* **Instructions to follow**
According to the speaker biographies, at which website can the blog “Serious Popcorn” be found?

Speaker biographies 

 

Martha Bayles writes for The Weekly Standard, the New York Sun, The Wilson Quarterly, the Wall Street Journal, the Claremont Review of Books, and many other publications. Her blog, “Serious Popcorn,” can be found at ArtsJournal.com. She is the author of two books: Ain’t That a Shame? Censorship and the Culture of Transgression  (Institute for the Study of the Americas, 1996) and Hole in Our Soul: The Loss of Beauty and Meaning in American Popular Music (University of Chicago Press, 1994). She is currently on the faculty of the honors program at Boston College and a visiting fellow at the Aspen Institute Berlin.

 

Arthur C. Brooks is the Louis A. Bantle Professor of Business and Government Policy at Syracuse University’s Maxwell School of Citizenship and Public Affairs and a visiting scholar at AEI, where he researches culture, philanthropy, and social entrepreneurship. He is the author of Who Really Cares: The Surprising Truth about Compassionate Conservatism (Basic Books, 2006), which examines American charitable giving, and he has just finished Gross National Happiness: Why Happiness Matters for America—and How We Can Get More of It, which will be released in May.

 

Christopher DeMuth has been president of AEI since 1986. He was previously managing director of Lexecon Inc., an economics consulting firm; editor and publisher of Regulation magazine; administrator for regulatory affairs at the Office of Management and Budget; executive director of the Presidential Task Force on Regulatory Relief in the Reagan administration; lecturer and director of regulatory studies at Harvard’s Kennedy School of Government; an attorney with the Consolidated Rail Corporation and the law firm of Sidley & Austin; and staff assistant to President Richard Nixon. He is a director of the State Farm Mutual Automobile Insurance Companies and two family companies. Mr. DeMuth’s essays have appeared in The American Enterprise, Harvard Law Review, Yale Journal of Regulation, the Wall Street Journal, Commentary, and other publications.

* **Supplied entries**
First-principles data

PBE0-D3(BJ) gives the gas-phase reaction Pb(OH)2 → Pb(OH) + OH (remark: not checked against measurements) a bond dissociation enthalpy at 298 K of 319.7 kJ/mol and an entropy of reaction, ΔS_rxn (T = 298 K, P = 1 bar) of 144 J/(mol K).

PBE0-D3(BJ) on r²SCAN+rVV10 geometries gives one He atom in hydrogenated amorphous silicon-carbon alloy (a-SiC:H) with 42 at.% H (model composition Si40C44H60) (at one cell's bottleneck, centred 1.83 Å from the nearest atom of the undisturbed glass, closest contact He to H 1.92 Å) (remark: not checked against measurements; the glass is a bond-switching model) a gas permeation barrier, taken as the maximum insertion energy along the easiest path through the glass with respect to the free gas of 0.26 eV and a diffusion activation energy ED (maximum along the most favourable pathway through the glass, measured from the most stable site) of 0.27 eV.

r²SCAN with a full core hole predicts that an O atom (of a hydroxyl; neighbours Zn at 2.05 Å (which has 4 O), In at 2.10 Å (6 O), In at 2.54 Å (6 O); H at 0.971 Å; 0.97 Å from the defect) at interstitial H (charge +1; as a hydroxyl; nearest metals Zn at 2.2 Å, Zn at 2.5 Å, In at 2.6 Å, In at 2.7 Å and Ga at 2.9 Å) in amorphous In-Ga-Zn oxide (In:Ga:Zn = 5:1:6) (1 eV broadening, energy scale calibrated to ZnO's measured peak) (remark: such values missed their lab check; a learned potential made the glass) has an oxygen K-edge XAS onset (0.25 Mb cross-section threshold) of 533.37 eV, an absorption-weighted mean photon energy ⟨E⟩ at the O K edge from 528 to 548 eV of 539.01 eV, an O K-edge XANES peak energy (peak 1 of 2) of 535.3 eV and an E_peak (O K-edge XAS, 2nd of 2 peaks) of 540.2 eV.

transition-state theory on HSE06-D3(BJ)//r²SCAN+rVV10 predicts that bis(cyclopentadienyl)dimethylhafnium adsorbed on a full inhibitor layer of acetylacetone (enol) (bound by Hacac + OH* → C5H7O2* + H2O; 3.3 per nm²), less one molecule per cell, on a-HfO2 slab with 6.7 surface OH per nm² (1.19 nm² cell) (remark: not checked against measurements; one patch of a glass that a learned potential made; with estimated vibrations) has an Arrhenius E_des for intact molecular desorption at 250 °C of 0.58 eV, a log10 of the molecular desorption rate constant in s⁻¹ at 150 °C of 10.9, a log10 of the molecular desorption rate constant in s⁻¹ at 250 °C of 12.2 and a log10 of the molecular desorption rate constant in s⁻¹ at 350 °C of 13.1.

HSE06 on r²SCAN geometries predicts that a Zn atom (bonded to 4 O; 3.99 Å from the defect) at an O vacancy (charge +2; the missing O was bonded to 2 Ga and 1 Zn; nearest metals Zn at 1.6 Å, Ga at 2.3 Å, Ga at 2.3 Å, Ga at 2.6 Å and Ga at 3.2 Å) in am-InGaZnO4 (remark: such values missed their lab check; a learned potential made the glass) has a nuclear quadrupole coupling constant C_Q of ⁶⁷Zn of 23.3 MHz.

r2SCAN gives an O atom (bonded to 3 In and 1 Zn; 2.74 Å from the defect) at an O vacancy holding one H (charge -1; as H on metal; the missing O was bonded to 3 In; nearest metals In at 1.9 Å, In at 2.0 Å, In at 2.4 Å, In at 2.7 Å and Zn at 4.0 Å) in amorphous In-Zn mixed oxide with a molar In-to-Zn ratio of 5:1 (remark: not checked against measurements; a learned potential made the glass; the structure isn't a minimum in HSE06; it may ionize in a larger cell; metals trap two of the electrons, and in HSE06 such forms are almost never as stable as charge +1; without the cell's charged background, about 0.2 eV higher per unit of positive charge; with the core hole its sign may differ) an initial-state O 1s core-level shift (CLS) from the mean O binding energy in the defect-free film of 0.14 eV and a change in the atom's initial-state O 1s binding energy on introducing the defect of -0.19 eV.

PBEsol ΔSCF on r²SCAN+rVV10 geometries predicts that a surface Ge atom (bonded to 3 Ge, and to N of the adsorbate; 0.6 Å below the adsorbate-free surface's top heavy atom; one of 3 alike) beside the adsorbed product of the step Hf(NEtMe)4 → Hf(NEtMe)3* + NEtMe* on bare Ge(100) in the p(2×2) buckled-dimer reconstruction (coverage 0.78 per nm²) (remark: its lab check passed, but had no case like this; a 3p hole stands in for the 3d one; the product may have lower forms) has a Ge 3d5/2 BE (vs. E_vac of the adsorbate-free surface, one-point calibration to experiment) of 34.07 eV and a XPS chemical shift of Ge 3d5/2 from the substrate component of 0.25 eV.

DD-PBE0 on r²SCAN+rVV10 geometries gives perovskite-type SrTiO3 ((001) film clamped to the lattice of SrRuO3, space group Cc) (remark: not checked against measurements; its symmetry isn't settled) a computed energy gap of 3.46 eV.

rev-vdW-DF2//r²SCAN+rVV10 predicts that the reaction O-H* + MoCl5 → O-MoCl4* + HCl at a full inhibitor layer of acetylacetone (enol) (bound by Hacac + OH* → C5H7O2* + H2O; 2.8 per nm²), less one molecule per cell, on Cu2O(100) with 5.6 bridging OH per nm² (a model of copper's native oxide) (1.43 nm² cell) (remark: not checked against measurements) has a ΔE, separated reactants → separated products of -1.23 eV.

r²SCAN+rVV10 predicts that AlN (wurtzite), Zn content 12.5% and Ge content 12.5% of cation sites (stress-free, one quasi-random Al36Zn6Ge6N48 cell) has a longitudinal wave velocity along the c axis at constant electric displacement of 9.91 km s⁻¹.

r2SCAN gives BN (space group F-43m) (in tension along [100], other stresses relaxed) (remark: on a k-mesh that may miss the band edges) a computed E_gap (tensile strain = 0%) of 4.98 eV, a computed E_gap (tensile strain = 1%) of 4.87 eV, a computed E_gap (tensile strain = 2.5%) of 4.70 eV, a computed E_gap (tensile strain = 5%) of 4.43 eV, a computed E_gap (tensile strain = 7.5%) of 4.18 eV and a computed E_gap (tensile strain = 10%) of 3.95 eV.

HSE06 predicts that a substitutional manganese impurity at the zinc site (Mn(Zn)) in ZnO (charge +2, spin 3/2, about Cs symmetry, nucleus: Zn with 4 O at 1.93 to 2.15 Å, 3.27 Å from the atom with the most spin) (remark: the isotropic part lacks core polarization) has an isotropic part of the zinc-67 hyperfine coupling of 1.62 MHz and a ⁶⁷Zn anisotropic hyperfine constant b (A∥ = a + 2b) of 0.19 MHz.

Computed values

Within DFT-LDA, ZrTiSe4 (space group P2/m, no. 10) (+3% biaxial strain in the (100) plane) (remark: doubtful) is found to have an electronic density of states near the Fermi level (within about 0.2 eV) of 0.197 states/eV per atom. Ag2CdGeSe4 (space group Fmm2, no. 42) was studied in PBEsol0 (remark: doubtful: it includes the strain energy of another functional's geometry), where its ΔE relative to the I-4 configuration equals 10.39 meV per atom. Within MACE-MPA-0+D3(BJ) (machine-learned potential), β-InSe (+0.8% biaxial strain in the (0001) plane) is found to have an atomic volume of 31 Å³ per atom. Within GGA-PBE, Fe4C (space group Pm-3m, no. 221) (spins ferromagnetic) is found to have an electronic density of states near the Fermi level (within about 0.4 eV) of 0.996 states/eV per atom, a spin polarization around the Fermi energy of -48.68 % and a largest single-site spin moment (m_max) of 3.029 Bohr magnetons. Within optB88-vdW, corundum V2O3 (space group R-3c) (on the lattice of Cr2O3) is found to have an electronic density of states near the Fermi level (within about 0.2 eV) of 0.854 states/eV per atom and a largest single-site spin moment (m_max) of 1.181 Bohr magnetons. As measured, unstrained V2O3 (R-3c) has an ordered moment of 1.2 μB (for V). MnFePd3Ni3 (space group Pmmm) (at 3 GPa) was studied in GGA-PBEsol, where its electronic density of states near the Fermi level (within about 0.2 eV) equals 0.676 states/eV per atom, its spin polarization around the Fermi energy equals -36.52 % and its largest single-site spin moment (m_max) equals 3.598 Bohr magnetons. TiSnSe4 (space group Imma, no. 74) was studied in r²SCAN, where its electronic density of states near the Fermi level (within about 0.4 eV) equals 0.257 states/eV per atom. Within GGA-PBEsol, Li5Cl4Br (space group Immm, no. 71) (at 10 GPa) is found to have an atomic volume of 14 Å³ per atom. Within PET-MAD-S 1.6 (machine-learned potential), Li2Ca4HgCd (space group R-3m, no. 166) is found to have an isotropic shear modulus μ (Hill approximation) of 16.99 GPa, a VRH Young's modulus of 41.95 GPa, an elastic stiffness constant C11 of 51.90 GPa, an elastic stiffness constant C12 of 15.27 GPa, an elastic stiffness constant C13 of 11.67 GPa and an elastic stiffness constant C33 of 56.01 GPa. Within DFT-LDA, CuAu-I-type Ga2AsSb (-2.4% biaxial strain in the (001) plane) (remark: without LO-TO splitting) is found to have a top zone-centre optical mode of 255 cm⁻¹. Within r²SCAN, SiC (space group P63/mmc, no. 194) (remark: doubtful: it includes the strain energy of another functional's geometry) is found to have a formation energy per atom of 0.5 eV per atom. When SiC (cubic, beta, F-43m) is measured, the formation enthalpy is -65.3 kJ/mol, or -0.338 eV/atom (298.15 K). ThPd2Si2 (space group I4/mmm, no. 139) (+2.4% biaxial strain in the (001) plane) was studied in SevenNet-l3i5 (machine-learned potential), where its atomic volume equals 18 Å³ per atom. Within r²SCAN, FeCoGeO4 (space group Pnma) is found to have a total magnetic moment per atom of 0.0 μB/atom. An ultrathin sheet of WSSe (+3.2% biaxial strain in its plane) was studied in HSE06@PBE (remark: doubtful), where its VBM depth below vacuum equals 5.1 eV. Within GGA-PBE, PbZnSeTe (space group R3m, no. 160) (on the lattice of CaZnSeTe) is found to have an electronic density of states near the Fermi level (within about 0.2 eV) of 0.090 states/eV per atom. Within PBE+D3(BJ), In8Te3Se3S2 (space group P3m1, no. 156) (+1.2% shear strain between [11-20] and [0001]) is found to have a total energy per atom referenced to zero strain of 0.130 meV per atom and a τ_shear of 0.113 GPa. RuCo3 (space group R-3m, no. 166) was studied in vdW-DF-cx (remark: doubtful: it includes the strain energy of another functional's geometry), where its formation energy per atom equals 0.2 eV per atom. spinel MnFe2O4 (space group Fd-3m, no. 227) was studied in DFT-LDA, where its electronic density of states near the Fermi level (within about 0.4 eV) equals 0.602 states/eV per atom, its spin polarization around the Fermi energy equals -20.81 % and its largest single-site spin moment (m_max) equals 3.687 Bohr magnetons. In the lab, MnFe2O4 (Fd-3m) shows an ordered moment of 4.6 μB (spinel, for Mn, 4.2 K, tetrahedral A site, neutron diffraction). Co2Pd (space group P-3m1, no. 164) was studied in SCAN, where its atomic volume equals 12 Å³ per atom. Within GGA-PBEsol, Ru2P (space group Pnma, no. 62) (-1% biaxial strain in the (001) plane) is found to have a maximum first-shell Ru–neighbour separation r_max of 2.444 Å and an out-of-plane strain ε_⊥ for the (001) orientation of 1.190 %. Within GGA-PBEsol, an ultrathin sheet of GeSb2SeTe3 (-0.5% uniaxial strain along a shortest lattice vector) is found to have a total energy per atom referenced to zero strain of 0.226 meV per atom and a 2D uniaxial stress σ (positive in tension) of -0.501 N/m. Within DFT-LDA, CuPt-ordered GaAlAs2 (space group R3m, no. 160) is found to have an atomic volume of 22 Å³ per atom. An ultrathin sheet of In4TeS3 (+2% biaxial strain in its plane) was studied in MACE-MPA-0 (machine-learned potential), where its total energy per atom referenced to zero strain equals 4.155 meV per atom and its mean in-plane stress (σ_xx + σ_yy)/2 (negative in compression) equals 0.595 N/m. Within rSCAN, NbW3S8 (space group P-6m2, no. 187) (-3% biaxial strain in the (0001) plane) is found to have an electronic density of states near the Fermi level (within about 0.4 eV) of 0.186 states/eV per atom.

* **Written solution**
ArtsJournal.com